The agreement follows up on the commercial contract for the sale of eight Zuzana 2 self-propelled howitzers, which Konštrukta-Defence signed in June with the Ukrainian company Ukrspecexport. According to the media, its estimated value was €40–50 million. The first four guns arrived in Ukraine in August, with the remainder expected in autumn. Ukraine was said to have expressed satisfaction with their mobility, accuracy and range (40 km). Bratislava is also currently negotiating subsidies with its Western allies for the construction of a second production line in Dubnica nad Váhom, which would double the production capacity of the howitzers (currently at 20 per year).


  • The agreement is another example of Slovakia’s success in exploiting political and military support for Ukraine in order to improve its own security and provide contracts for its domestic arms companies.
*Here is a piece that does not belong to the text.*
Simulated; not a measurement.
{"formula": "Pt4SnGe", "space_group": "C2/c", "property": "optical response and colour of a metal", "method": {"name": "r²SCAN", "program": "dft", "known_error": "In our tests on 21 metals, its reflectance near 633 nm missed the measured one by 4 percentage points in the median, but by 19 to 28 in copper, TiN and AuAl₂, and in an earlier test by 38 in VN."}, "notes": ["The spectrum is that of independent particles, without local fields or spin–orbit coupling. The free electrons' damping isn't calculated, but taken as 0.1 eV. The transitions between bands are smeared by 0.1 eV, and their lifetimes, which would smooth peaks and dips, are left out.", "A reflectance is a flat surface's at normal incidence, and the colour is that of its mirror reflection in daylight. They and ε are means over polarisations. The film is free-standing and has that mean ε, and the sunlight is AM1.5G. The sphere is far smaller than the wavelength, and a value for a range is a mean over photon energy.", "The lowest plasmon is taken as the first energy at which ε₁ rises through zero with an ε₂ under 2, or under 5 if that zero is sharp. The strongest peak of energy loss can lie far higher. Over 8 eV ε₁ often grazes zero, so the plasmon can be many eV wide, and another zero could have counted. Its energy hasn't been tested against measurement."], "values": {"unscreened_plasma_energy_of_free_electrons_eV": 5.32, "least_unscreened_plasma_energy_over_polarisations_eV": 4.72, "polarisation_of_plasmon_and_onset": "in the direction in which the crystal conducts best", "lowest_plasmon_eV": 17.31, "interband_onset_eV": null, "reflectance_percent": {"450 nm": 53, "550 nm": 57, "633 nm": 58, "650 nm": 59}, "permittivity_at_633_nm": {"ε1": -4.1, "ε2": 21}, "interband_ε2": {"0.5 eV": 52, "0.75 eV": 42, "1 eV": 35, "1.25 eV": 30, "1.5 eV": 28, "2 eV": 20, "3 eV": 12, "5 eV": 8.2}, "plasmonic_quality_−ε1/ε2_at_633_nm": 0.2, "colour_CIELAB": {"L*": 80, "a*": -1, "b*": 4, "C*": 4}, "sunlight_absorbed_by_an_opaque_piece_percent": 37, "daylight_through_a_10_nm_film_percent": 22, "width_of_hyperbolic_range_eV": 0.0, "absorption_of_a_small_sphere_in_water_um2_per_um3": {"400 to 700 nm": 16, "700 to 1350 nm": 4.8}, "mean_interband_ε2_from_800_to_2500_nm": 36}, "structure": {"cell": {"a": 14.437, "b": 4.166, "c": 7.096, "beta": 99.24}, "sites": [["Pt", "8f", 0.0787, 0.2046, 0.9407], ["Pt", "8f", 0.1911, 0.2634, 0.6466], ["Sn", "4e", 0, 0.2979, 0.25], ["Ge", "4c", 0.25, 0.25, 0]], "relaxed_in": "r²SCAN", "starting_structure": "a calculated one from the Alexandria database"}, "ground_state": {"method": "r²SCAN", "program": "dft", "energy_above_hull_meV_per_atom": 89, "magnetic_order": "none"}, "notes_on_the_results": {"notes": ["The free electrons' plasma energy is 5.32 eV (5.7 at 27° from c, 5.5 along b and 4.7 at 18° from a). The plasmon is given for light polarised in the direction in which the crystal conducts best. That polarisation's ε₁ first rises through zero at 10.69 eV, but with an ε₂ of 2.6 that is too damped to count as a plasmon. With such a loss a zero counts only if its width is under a fifth of its energy, and this one's width is 9.42 eV. The lowest zero that is sharp, or has little loss, is the plasmon at 17.31 eV.", "For light polarised in the direction in which the crystal conducts best, the ε₂ of the transitions between bands is already over 1 at 0.3 eV, the lowest energy that is looked at, so no onset is given. A clear window, in which it stays under 1 just above the plasmon, is looked for only where the plasmon lies under 5 eV.", "At 633 nm, depending on the polarisation, the reflectance runs from 57 to 60%, a contrast of 4 points by the unrounded values.", "The absorption of a small sphere of it in water has no strong, clear peak between 0.5 and 5 eV, but rises to 60 μm² per μm³ by 5 eV. The sphere's plasmon needs ε₁ near −3.5 and a small ε₂.", "From 2.99 eV to 3.27 eV, ε₁ is negative for one polarisation and positive for another, and that is the widest of several such stretches. But to count as hyperbolic it has to be larger in size than ε₂ in both, and no such range is 0.05 eV wide. Within that stretch it comes nearest at 3.12 eV, where ε is −4.3 + 11i nearly perpendicular to the bc plane and 0.48 + 13i along b."]}, "run_times": {"this_property": ["r²SCAN single point with independent-particle optics (12 atoms, 288 k-points, 144-point k-mesh for the optics, 204 bands, k·p interpolation between the k-points): 1.8 min on 16 vCPUs (Intel Xeon)."]}}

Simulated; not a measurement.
{"formula": "K2SeBr6", "space_group": "P4/mnc", "property": "point defect", "of": {"defect": "interstitial Br"}, "method": {"name": "HSE06 supercell at one k-point, with the atoms held where r²SCAN+rVV10 left them after a search in PBEsol, and corrected for its size", "program": "VASP 6.6.1, with our DFT code for the band gap and the permittivities, and pydefect 0.10.1 for the correction"}, "notes": ["Charges from +1 to −1 were calculated, in a supercell of 54 atoms whose images lie 10.1 Å apart. There, at one mean-value k-point, away from Γ, VASP relaxed nine defect structures with PBEsol, and then, with r²SCAN+rVV10, the best at each charge that the defect held. A relaxation stops, often at its first step in the second functional, once it is predicted to gain under 4 meV more in the first or 8 meV in the second, and that gain is counted. One that runs out of steps may have up to 50 meV left. The size correction (after Kumagai and Oba) uses a static permittivity of 7.9 to 10.6 by axis.", "Each charge's spin was chosen at a k-point that splits degenerate levels, and in PBEsol unless another came close there, so a higher one may be the true one. Only its likeliest places were calculated, so a lower one may have been missed. Only the nearest neighbours are listed, so longer bonds may be left out.", "The remaining notes are on the crystal's structure and ground state.", "The gap of a halide in r²SCAN+rVV10 is typically 25 to 35% too narrow, by our tests."], "caution": "Some of these results are doubtful; see the notes after them.", "structure": {"cell": {"a": 7.163, "c": 10.763}, "sites": [["K", "4d", 0, 0.5, 0.25], ["Se", "2a", 0, 0, 0], ["Br", "4e", 0, 0, 0.2403], ["Br", "8h", 0.2053, 0.2957, 0]], "relaxed_in": "r²SCAN+rVV10", "starting_structure": "a calculated one from the Materials Cloud three-dimensional crystals database, as copied in the data set Massive Atomic Diversity"}, "values": {"host_band_gap_eV": 2.48}, "ground_state": {"method": "r²SCAN+rVV10", "program": "our DFT code", "energy_above_hull_meV_per_atom": 0, "magnetic_order": "none"}, "notes_on_the_results": {"notes": ["VASP then ran HSE06 on three of the defect's structures and on the perfect cell, with the atoms held. Those are the states that were stable in r²SCAN or might become so, and the hybrid hasn't tested any other charge. The valence-band top is the perfect cell's highest level, moved by r²SCAN's step from its k-point to the true top, and the gap of 2.5 eV is HSE06's by our DFT code.", "As the Fermi level rises through the gap, the defect's charge goes from +1 to 0, then −1. (+1/0) lies 1.77 eV above the valence-band top and 0.70 eV below the conduction-band bottom. (0/−1) lies 1.97 eV above the valence-band top and 0.51 eV below the conduction-band bottom.", "Counting from the valence-band top, the study from r²SCAN+rVV10's energies, in the same gap, has (+1/0) at 1.57 eV; (0/−1) at 2.00 eV.", "At a charge of −1, it has 6 Br at 2.74 to 2.91 Å. At a charge of 0, with one unpaired electron and 55% of the atoms' spin on one Br, it has 4 Br at 2.88 to 3.49 Å and 2 K at 3.17 to 3.25 Å, and 2 Br atoms have moved 1.0 Å away from it. At a charge of +1, it has 2 Br at 2.52 Å, and one Br atom has moved 0.8 Å away from it.", "At a charge of +1 at least one starting structure didn't settle, or rearranged the whole cell, and is left out.", "The charge 0 is stable by only 0.10 eV, which is within this method's error, so it may not be stable at all. In the study in r²SCAN, the last electron at a charge of −1 is bound hardly more deeply, if at all, than one that traps itself in the perfect crystal, which gains 0.50 eV with its self-interaction avoided. So it may belong or pass to the host, and that charge may not be stable. HSE06 often makes so wide a gap too narrow, by a few tenths of an eV or, in the widest, by over 2 eV, so levels may lie further from one edge or both than is given, and one just inside the true gap may be missed.", "Another form of this crystal is 2 meV per atom lower, so this one may be unstable to a distortion that this supercell can't hold."], "on_the_method": {"known_error": "This sort of defect wasn't checked systematically, but donors' levels deeper than 0.1 eV were 0.3 eV from measured ones on average, and anion vacancies' 0.5 eV."}}, "run_times": {"this_property": ["Our DFT code, r²SCAN single point, 2 runs (18 atoms): 12 s (36 k-points) and 15 s (72 k-points) on 4 vCPUs (AMD EPYC).", "Our DFT code, r²SCAN single point with band energies (18 atoms, 36 k-points, bands at 30 k-points): 11 s on 16 vCPUs (AMD EPYC).", "Our DFT code, r²SCAN single point with band energies (18 atoms, 36 k-points, bands at 13 k-points): 17 s on 4 vCPUs (AMD EPYC).", "Our DFT code, HSE06 single point (18 atoms, 32 k-points): 50 s on 32 vCPUs (Intel Xeon).", "Our DFT code, r²SCAN single point with band energies (18 atoms, 32 k-points, bands at 4 k-points): 13 s on 4 vCPUs (Intel Xeon).", "Our DFT code, r²SCAN DFPT Γ-point phonons, permittivity and Born charges with their ground state (18 atoms, 36 k-points, further k-points of its own for the field's response): 88 s on 16 vCPUs (Intel Xeon).", "pydefect, finite-size charge corrections, 11 runs: 2 to 3 s each on 4 vCPUs (AMD EPYC), summing to 27 s.", "Its runs, timed or not, include those on the perfect crystal, and the semilocal search for the defect's structures."]}}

This is also relevant in the context of the reluctance and concerns of a significant part of the population regarding military aid for Ukraine (cf. Slovakia: strategic dilemmas after the Russian invasion of Ukraine). By means of compensation for handing the S-300 air defence system over to Ukraine in April, Slovakia negotiated an additional free-of-charge (fourth) battery of the Patriot missile system, operated by the Americans (the other three belong to Germany and the Netherlands). In turn, at the end of August, Slovakia announced that “in the coming weeks” it would provide Ukraine with 30 BMP-1 infantry fighting vehicles of Soviet design using the reserve stocks of its own army. In return, it will receive 15 used but fully operational Leopard 2A4 tanks with ammunition from Germany (at least one this year and most of the remainder next year), with a much higher market value. It is also negotiating the sale or transfer of (presumably ten) MiG-29 fighter jets to Ukraine. By taking them out of service at the end of August, it has secured free airspace patrolling by Poland and the Czech Republic until the delivery of US-ordered F-16 fighters in 2024. In addition, Slovakia supplied Ukraine with, among other things, a Božena mine sweeper, five helicopters (four Mi17s and one Mi-2), ammunition for Grad rocket launchers, aviation fuel and small arms. According to the Kiel Institute for the World Economy (IfW Kiel), Slovakia ranks fifth in the world in terms of military aid to Ukraine relative to GDP and fourteenth in terms of the absolute value of support (€192 million).
  • The joint acquisition of Slovak howitzers by Germany, Denmark and Norway is the first multilateral purchase of this kind by Western European allies. With the Ukrainian counter-offensive underway, they are facing pressure from their own public and the US regarding further deliveries of heavy equipment to Kyiv. At the same time, they do not want to deplete the artillery used by their own armed forces. The ordering of howitzers from Slovakia is most likely due to its ability to produce them quickly. Other manufacturers of this type of equipment in EU and NATO countries are unlikely to be able to take on additional contracts in the short to medium term. Germany’s KMW will be executing a contract for 100 PzH 2000s for Ukraine in the coming years. Poland’s Huta Stalowa Wola is executing a Ukrainian order for 54 Krab systems, and the French company Nexter, which manufactures Caesar howitzers, is executing contracts with Denmark, Lithuania, the Czech Republic, Belgium and Morocco. Sweden’s BAE Systems is most likely to have spare capacity, and at the end of August the Swedish foreign minister mentioned the exploration of the possibility of supplying Archer gun-howitzers (for the time being from Swedish army stocks). However, after the Swedish parliamentary elections, the Social Democrats, who are temporarily holding the reins, are unlikely to make ground-breaking decisions on the possible supply of howitzers, leaving it up to the emerging new centre-right coalition.